PASSAGE TO READ Block Start

Aside from the ownership rights to the Gage Street and US 12 properties, the other main
issue at trial was whether plaintiff and defendant were business partners such that plaintiff would
be entitled to a percentage of the rental properties that the parties purchased and rehabilitated
during their nine-year relationship. It was undisputed at trial that plaintiff worked on
rehabilitating many of the rental properties. The rental properties, however, were exclusively in
defendant’s name. By the time of trial, defendant owned thirty rental properties and claimed net
assets of more than $2.8 million. At trial, plaintiff asked for an award of several of the
properties, whose value was nearly $1.4 million.
The parties separated in December 1994, when plaintiff moved out of the US 12 property.
He moved into an apartment in a building owned by defendant, but never paid any rent, so
defendant had plaintiff evicted in July 1985. Plaintiff then went to live at the Gage Street
property, where he was residing at the time of trial. Plaintiff filed this action in February 1995.

PASSAGE TO READ Block End

*TASKS TO CARRY OUT*
[A] According to the court text on the property dispute, how many rental properties did the defendant own by the time of trial?
[B] List the three places that the court text on the property dispute says the plaintiff moved out of, moved into or went to live at, in the order they appear in its second paragraph.

PROVIDED MATERIAL Block Start

Se -9.566 5.376 -1.628
Se -4.044 -2.1 -1.363

One interstitial Se atom (Ga20Se51, charge +2), loosely relaxed in r2SCAN+rVV10:
71
Lattice="-9.6222 -7.4488 -0.363 -9.6222 7.4488 -0.363 -0.1367 0 -12.3466" pbc="T T T"
Se -13.652 -3.836 -11.857
Se -11.785 3.614 -11.641
Se -9.628 -3.888 -11.548
Se -15.485 -0.253 -11.353
Se -7.83 3.536 -11.419
Se -5.902 -3.796 -11.306
Se -11.608 -0.275 -11.236
Se -9.69 7.195 -11.131
Se -7.777 -0.196 -11.025
Ga -13.559 -1.706 -10.816
Se -3.895 -0.166 -10.842
Ga -11.651 5.768 -10.683
Ga -9.672 -1.705 -10.65
Ga -7.796 5.755 -10.54
Ga -5.84 -1.594 -10.425
Se -5.879 2.906 -10.192
Se -13.461 2.938 -10.007
Se -11.231 -4.544 -9.854
Se -7.496 -4.531 -9.593
Se -9.884 2.768 -9.544
Ga -15.536 -0.014 -8.887
Ga -11.716 -0.062 -8.772
Ga -7.919 0 -8.556
Ga -3.969 0.036 -8.352
Se -13.647 -1.489 -8.329
Ga -0.147 -0.031 -8.29
Se -9.823 -1.493 -8.166
Se -15.601 2.233 -8.146
Se -11.852 2.22 -8.097
Se -7.861 5.989 -8.062
Se -9.849 -5.215 -7.965
Se -5.956 -1.339 -7.934
Se -2.095 -1.477 -7.846
Se -8.357 2.179 -7.785
Se -3.519 2.177 -7.457
Se -5.728 2.979 -7.043
Se -11.377 -3.553 -5.252
Se -13.396 3.905 -5.303
Se -9.719 3.914 -5.276
Se -7.61 -3.545 -5.178
Se -15.265 0.245 -5.181
Se -11.406 0.254 -4.967
Se -9.514 -7.209 -4.926
Se -5.531 3.887 -4.868
Se -7.549 0.322 -4.762
Se -3.753 0.242 -4.557
Ga -13.364 1.662 -4.513
Ga -11.445 -5.769 -4.419
Ga -7.588 -5.765 -4.367
Ga -9.524 1.736 -4.384
Ga -5.653 1.691 -4.022
Se -11.439 4.498 -3.688
Se -12.911 -2.859 -3.534
Se -9.212 -2.892 -3.476
Se -5.51 -2.845 -3.206
Se -7.764 4.695 -3.132
Ga -19.209 0.038 -2.809
Ga -15.379 -0.046 -2.704
Ga -11.496 0.031 -2.482
Ga -7.682 0.034 -2.293
Se -17.291 1.437 -2.252
Ga -3.811 -0.02 -2.098
Se -13.496 1.396 -2.053
Se -15.587 -2.253 -1.939
Se -9.621 1.492 -1.892
Se -11.496 -2.201 -1.71
Se -9.661 5.226 -1.71
Se -7.714 -2.227 -1.613
Se -5.766 1.404 -1.58
Se -1.897 1.441 -1.565
Se -3.969 -2.268 -1.397

One interstitial Se atom (Ga20Se51, charge +4), loosely relaxed in r2SCAN+rVV10:
71
Lattice="-9.6222 -7.4488 -0.363 -9.6222 7.4488 -0.363 -0.1367 0 -12.3466" pbc="T T T"
Se -13.684 -3.786 -11.825
Se -9.626 -3.811 -11.543
Se -11.568 3.581 -11.465
Se -7.852 3.664 -11.492
Se -15.429 -0.159 -11.364
Se -5.802 -3.815 -11.296
Se -11.588 -0.198 -11.208
Se -9.664 7.277 -11.13
Se -7.735 -0.174 -11.033
Se -3.845 -0.191 -10.957
Ga -13.533 -1.642 -10.818
Ga -9.676 -1.627 -10.626
Ga -11.581 5.837 -10.647
Ga -7.743 5.878 -10.563
Ga -5.802 -1.601 -10.473
Se -5.84 3.054 -10.032
Se -9.78 3.069 -9.943
Se -11.158 -4.531 -9.818
Se -7.448 -4.465 -9.647
Se -13.48 2.853 -9.631
Ga -15.49 0.016 -8.895
Ga -11.693 0.014 -8.725
Ga -9.711 -7.39 -8.643
Ga -7.865 -0.003 -8.587
Ga -3.902 0.06 -8.518
Se -17.446 -1.403 -8.444
Se -13.62 -1.449 -8.321
Se -15.542 2.296 -8.155
Se -9.779 -1.426 -8.137
Se -5.879 -1.301 -7.967
Se -3.951 2.398 -7.955
Se -9.817 -5.141 -7.922
Se -11.816 2.242 -7.933
Se -2.06 -1.361 -7.816
Se -7.943 2.272 -7.794
Se -5.899 1.911 -6.658
Se -11.434 -3.612 -5.317
Se -13.457 3.838 -5.289
Se -9.717 3.791 -5.272
Se -15.308 0.161 -5.179
Se -5.765 3.708 -5.155
Se -7.595 -3.574 -5.107
Se -11.425 0.159 -4.95
Se -9.54 -7.236 -4.936
Se -7.562 0.223 -4.562
Se -3.827 0.256 -4.515
Ga -13.387 1.564 -4.535
Ga -11.468 -5.801 -4.427
Ga -7.604 -5.815 -4.338
Ga -9.562 1.636 -4.297
Ga -5.699 1.701 -3.773
Se -11.442 4.426 -3.722
Se -13.012 -2.974 -3.639
Se -9.245 -2.943 -3.44
Se -5.47 -2.936 -3.182
Se -7.804 4.613 -3.083
Ga -19.233 0.017 -2.825
Ga -15.415 -0.104 -2.694
Ga -11.568 -0.066 -2.475
Se -17.315 1.382 -2.227
Ga -7.761 -0.039 -2.103
Se -13.534 1.338 -2.07
Ga -3.795 -0.048 -2.048
Se -15.614 -2.32 -1.912
Se -11.668 -2.326 -1.776
Se -9.715 1.411 -1.81
Se -9.699 5.2 -1.734
Se -1.901 1.434 -1.566
Se -7.82 -2.339 -1.53
Se -3.914 -2.312 -1.388
Se -5.785 1.338 -1.406

One interstitial Se atom (Ga20Se51, charge -2), loosely relaxed in r2SCAN+rVV10:
71
Lattice="-9.6222 -7.4488 -0.363 -9.6222 7.4488 -0.363 -0.1367 0 -12.3466" pbc="T T T"
Se -8.071 3.825 -12.154
Se -11.684 3.511 -11.58
Se -7.566 -0.738 -11.488
Se -9.692 -4 -11.371
Se -5.908 -4.081 -11.333
Se -15.414 -0.29 -11.261
Se -13.876 -3.883 -11.246
Se -11.487 -0.284 -11.204
Se -9.519 7.038 -10.989
Se -3.809 -0.416 -10.804
Ga -13.439 -1.616 -10.672
Se -9.56 2.764 -10.656
Ga -9.608 -1.782 -10.61
Ga -11.455 5.653 -10.622
Ga -5.732 -1.925 -10.401
Ga -7.431 5.344 -10.399
Se -6.913 1.331 -10.264
Se -7.801 -4.551 -9.863
Se -13.518 2.725 -9.497
Se -11.726 -4.784 -9.265
Se -5.95 3.659 -9.235
Ga -15.508 0.009 -8.796
Ga -11.523 0.084 -8.713
Ga -9.671 7.405 -8.595
Ga -3.889 -0.2 -8.339
Se -17.422 -1.37 -8.197
Se -13.487 -1.319 -8.208
Se -9.573 -1.34 -8.207
Ga -7.627 0.25 -8.235
Se -15.51 2.229 -8.067
Se -11.568 5.869 -8.14
Se -11.656 2.323 -8.03
Se -5.912 -1.542 -7.933
Se -9.822 -5.273 -7.804
Se -3.835 1.938 -7.405
Se -8.415 2.228 -7.295
Se -11.659 -3.528 -5.42
Se -13.488 3.938 -5.407
Se -7.68 -3.563 -5.266
Se -15.312 0.267 -5.121
Se -11.427 0.281 -5.069
Ga -9.399 1.714 -5.146
Se -5.859 3.882 -5.064
Se -9.693 4.086 -5.095
Se -9.588 -7.117 -4.856
Se -7.57 0.136 -4.693
Se -3.795 0.245 -4.585
Ga -13.37 1.726 -4.617
Ga -11.543 -5.678 -4.474
Ga -7.625 -5.721 -4.338
Ga -5.756 1.691 -4.173
Se -13.178 -2.809 -3.672
Se -9.3 -2.89 -3.591
Se -11.327 4.701 -3.474
Se -7.401 4.641 -3.37
Se -5.467 -2.857 -3.332
Ga -15.378 0.071 -2.658
Ga -11.422 0.088 -2.576
Ga -9.676 -7.283 -2.391
Ga -7.819 0.042 -2.262
Ga -3.906 0.062 -2.129
Se -13.448 1.484 -2.142
Se -11.651 -5.859 -1.978
Se -7.7 -5.913 -1.856
Se -11.687 -2.155 -1.852
Se -15.468 -2.15 -1.913
Se -9.66 1.488 -1.85
Se -7.917 -2.273 -1.731
Se -5.854 1.49 -1.712
Se -9.881 5.402 -1.677
Se -4.119 -2.174 -1.413

One interstitial Se atom (Ga20Se51, charge -4), relaxed in r2SCAN+rVV10:
71
Lattice="-9.6222 -7.4488 -0.363 -9.6222 7.4488 -0.363 -0.1367 0 -12.3466" pbc="T T T"
Se -8.005 3.66 -12.334
Se -11.582 3.452 -11.622
Se -13.41 -3.996 -11.518
Se -7.596 -0.636 -11.468
Se -9.688 -4.062 -11.364
Se -5.928 -4.07 -11.317
Se -15.407 -0.387 -11.251
Se -11.531 -0.38 -11.25
Se -3.756 -0.482 -10.821
Se -9.407 6.859 -10.843
Ga -13.476 -1.836 -10.683
Ga -9.566 -1.795 -10.696
Se -9.398 2.606 -10.74
Ga -7.473 5.241 -10.656
Ga -5.801 -1.885 -10.465
Ga -11.444 5.525 -10.54
Se -6.781 1.81 -9.959
Se -7.871 -4.583 -9.771
Se -11.911 -4.699 -9.626
Se -13.51 2.721 -9.544
Ga -19.201 -0.049 -8.806
Ga -15.494 -0.02 -8.79
Ga -11.526 0.027 -8.793
Se -6.766 3.962 -8.791
Ga -3.887 -0.147 -8.373
Se -9.563 -1.366 -8.28
Ga -7.672 0.321 -8.275
Se -13.48 -1.38 -8.247
Se -15.418 2.225 -8.088
Se -11.608 2.269 -8.099
Se -11.581 5.894 -8.088
Se -5.933 -1.464 -7.978
Se -9.809 -5.253 -7.852
Se -17.328 -1.055 -7.692
Se -3.953 2.036 -7.584
Se -8.744 2.06 -7.118
Se -11.65 -3.522 -5.516
Se -7.615 -3.557 -5.274
Se -13.445 3.957 -5.347
Se -15.277 0.291 -5.094
Se -5.918 3.857 -5.117
Se -11.509 0.244 -5.041
Se -9.703 4.049 -5.019
Se -9.594 -7.093 -4.853
Ga -9.461 1.627 -4.887
Se -7.526 0.065 -4.66
Se -3.775 0.278 -4.659
Ga -11.531 -5.64 -4.526
Ga -13.367 1.75 -4.549
Ga -7.611 -5.723 -4.376
Ga -5.761 1.673 -4.211
Se -13.149 -2.812 -3.752
Se -9.245 -2.888 -3.609
Se -7.4 4.646 -3.398
Se -11.289 4.746 -3.38
Se -5.458 -2.851 -3.298
Ga -11.467 0.043 -2.582
Ga -15.364 0.102 -2.634
Ga -9.684 -7.214 -2.404
Ga -7.746 0.011 -2.228
Ga -3.873 0.073 -2.191
Se -13.431 1.497 -2.067
Se -11.663 -5.804 -2.025
Se -15.417 -2.137 -1.951
Se -9.651 1.479 -2.004
Se -7.684 -5.875 -1.876
Se -11.692 -2.196 -1.905
Se -7.96 -2.275 -1.662
Se -5.809 1.505 -1.74
Se -9.854 5.507 -1.608
Se -4.142 -2.12 -1.378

PROVIDED MATERIAL Block End

*WRITTEN ANSWERS*
[A] Thirty.

[B]
- The US 12 property
- An apartment in a building owned by defendant
- The Gage Street property